The government’s statistics watchdog is to launch a review into how Ofqual’s controversial results algorithm was developed.
The review will look at statistical models used for exam grading to “highlight learning from the challenges faced through these unprecedented circumstances”.
It will not look at the implications of the model on individual results, or take a view on the way to award grades in the absence of exams.
The Office for Statistics Regulation (OSR), which is the regulatory arm of the UK Statistics Authority watchdog, will lead the review.
Ed Humpherson, director general for regulation at the OSR, said: “Our review will consider the extent to which the organisations developing the models complied with the principles set out in the Code of Practice for Statistics.”
The findings are due to be published in September.
Humpherson, in a letter published today, added: “There are many areas of the approach to awarding exam grades this year that may warrant review and it is likely that other organisations will commission or carry out reviews.
“We are conscious that too many reviews could be unhelpful and will seek to minimise overlap between our review and others.
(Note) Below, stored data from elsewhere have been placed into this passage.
First-principles data

r2SCAN+rVV10 predicts that an isolated sheet of carbon (R3̄m, rhombohedral) (1 monolayer) has a cleaving energy of 0.32 J m-2.
r2SCAN meta-GGA predicts that the (010) surface of CoVSi (Pnma, orthorhombic) (5.3 Å thick film) has a density of states within about 0.2 eV of the Fermi energy of 1.288 states/eV per atom.
MACE-MPA-0+D3(BJ) (machine-learned potential) predicts that W₄S₅Se₃ (Cm, monoclinic) has a V/N of 18.5 Å^3/atom.
GGA-PBE gives a neutral Te-on-Cd antisite (site 3 of 8) in Cd8S4Se3Te (Pm) (32-atom cell, from the pure elements) an E_form of 2.78 eV.
GGA-PBE predicts that Hᵢ× in AlInO₃ (R3c, rhombohedral) (40-atom supercell, elemental reference states) has an E_form of 1.91 eV.
In the lab, the (110) surface of InSb (F-43m) shows an electron affinity of 4.59 eV (single crystal, (110) face, photoelectric threshold minus gap). HSE06 hybrid DFT gives the (110) surface of indium antimonide (6.9 Å thick film) a conduction band minimum below the vacuum level of 4.30 eV.
MACE-MPA-0 (machine-learned potential) gives Ge₂Sc₃BiSe₄Te₄ (Pmm2, orthorhombic) (remark: doubtful: the cell and its end members may not have kept one structure) an excess enthalpy over a mechanical mixture of Pmm2 GeSc₂Se₂Te₂ and Pmm2 GeBi₂Se₂Te₂ of -3.175 meV per atom.
r2SCAN meta-GGA predicts that an isolated sheet of 1T-Sc₂CCl₂ (3 layers thick) has a VBM depth below vacuum of 6.13 eV.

HSE06 predicts that the (10-14) surface of CaNi(CO3)2 [R-3] (ending in O over O and C, from the bulk band edges) has an electron affinity of 2.18 eV.

HSE06 gives a La3Au3Sb4(211) slab [#220] (Au termination above 2 Sb, from the bulk band edges) an ionization potential of 5.18 eV.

PBEsol gives tetragonal Pb5S2Se3(100) surface (I4/mmm, No. 139) (6.4 Å film) a mean NN distance of 2.852 Å, a separation of the film's two opposite outermost atomic planes of 4.254 Å and a shortest interatomic distance of 2.636 Å. PET-OMat-S (machine-learned potential) gives Ga substituting for Al (next to 7 Al and 5 Ni) in Ni3Al5 (C2/m) (1 in 20) a ΔE_sub of 0.29 eV. HSE06 gives rhombohedral AlCdInO4(11-20) surface (R3m, No. 160) (5.0 Å film) a calculated band gap of 2.19 eV. LAK predicts that rhombohedral Hg4Se5Zn(11-20) surface (R3m, No. 160) (8.5 Å film) (remark: doubtful: it includes the strain energy of another functional's geometry) has a surface energy per unit area of 0.16 J m⁻². PBE predicts that B substituting for Si (site 4 of 4) in SiO2 (P1) (1 in 8) has an a-axis length of 4.940 Å, a b of 6.943 Å, a c-axis length of 6.979 Å, a mean dopant–neighbour distance over the 4 closest atoms of 1.481 Å and a change in average atomic volume of -3.158 %. PBE predicts that tetragonal BrClTi(100) surface (P4/nmm, No. 129) (9.2 Å film) has a surface energy per unit area of 0.09 J m⁻². Experiment gives CrBr3 (R-3) an ordered moment of 2.83 μB (rhombohedral BiI3 type, for Cr, polarized neutron diffraction). r²SCAN+rVV10 gives CrBr3 (R-3) a highest spin moment of any atom of 3.045 Bohr magnetons. When ZrSi2 (Cmcm) is measured, the work function is 3.9 eV (approximate mid-value of reported values). PBEsol predicts that the (110) facet of orthorhombic zirconium disilicide (ZrSi2) (Fddd, No. 70) (8.8 Å film) has a workfunction of 3.55 eV. PET-OMat-S (machine-learned potential) predicts that monoclinic Mo2W5 (C2/m, No. 12) (remark: without LO-TO splitting) has a highest Γ-point phonon frequency of 239 cm⁻¹. PBEsol gives a neutral B-site vacancy in trigonal B4NbTi (P-3m1, No. 164) (54-atom cell) an average DOS within approximately ±0.4 eV of the Fermi level of 0.218 states/eV per atom. PET-OMAD-S (machine-learned potential) gives monoclinic AuBi4CuSn4(100) surface (C2, No. 5) (9.9 Å film) a surface energy per unit area of 0.44 J m⁻². r2SCAN gives Bi incorporated on the Nb sublattice (next to 2 C and 4 N) in monoclinic CN4Nb2Ti3 (Cm, No. 8) (1 in 6) an a-axis length of 10.29 Å, a b of 3.095 Å, a c-axis length of 7.624 Å, a mean dopant–neighbour distance over the 6 closest atoms of 2.340 Å and a change in average atomic volume of 3.757 %.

We will try to minimise the burden of our review on organisations involved in awarding exam grades and will contribute our findings to other relevant reviews where appropriate.”
The intervention followed a plea from the Royal Statistical Society for action.
Sharon Witherspoon, RSS’s vice-president for education and statistical literacy, said: “The lack of transparency around the process has not only caused significant distress for thousands of students, it has threatened to undermine public trust in statistics and their use.
“It is therefore right that the Office for Statistics Regulation looks into these issues to ensure this does not happen again.”
The school and college leaders’ union had earlier today called for an independent inquiry into the fiasco, where 40 per cent of A-level grades were marked down. The government made a major U-turn yesterday – allowing pupils to be awarded their centre assessed grades.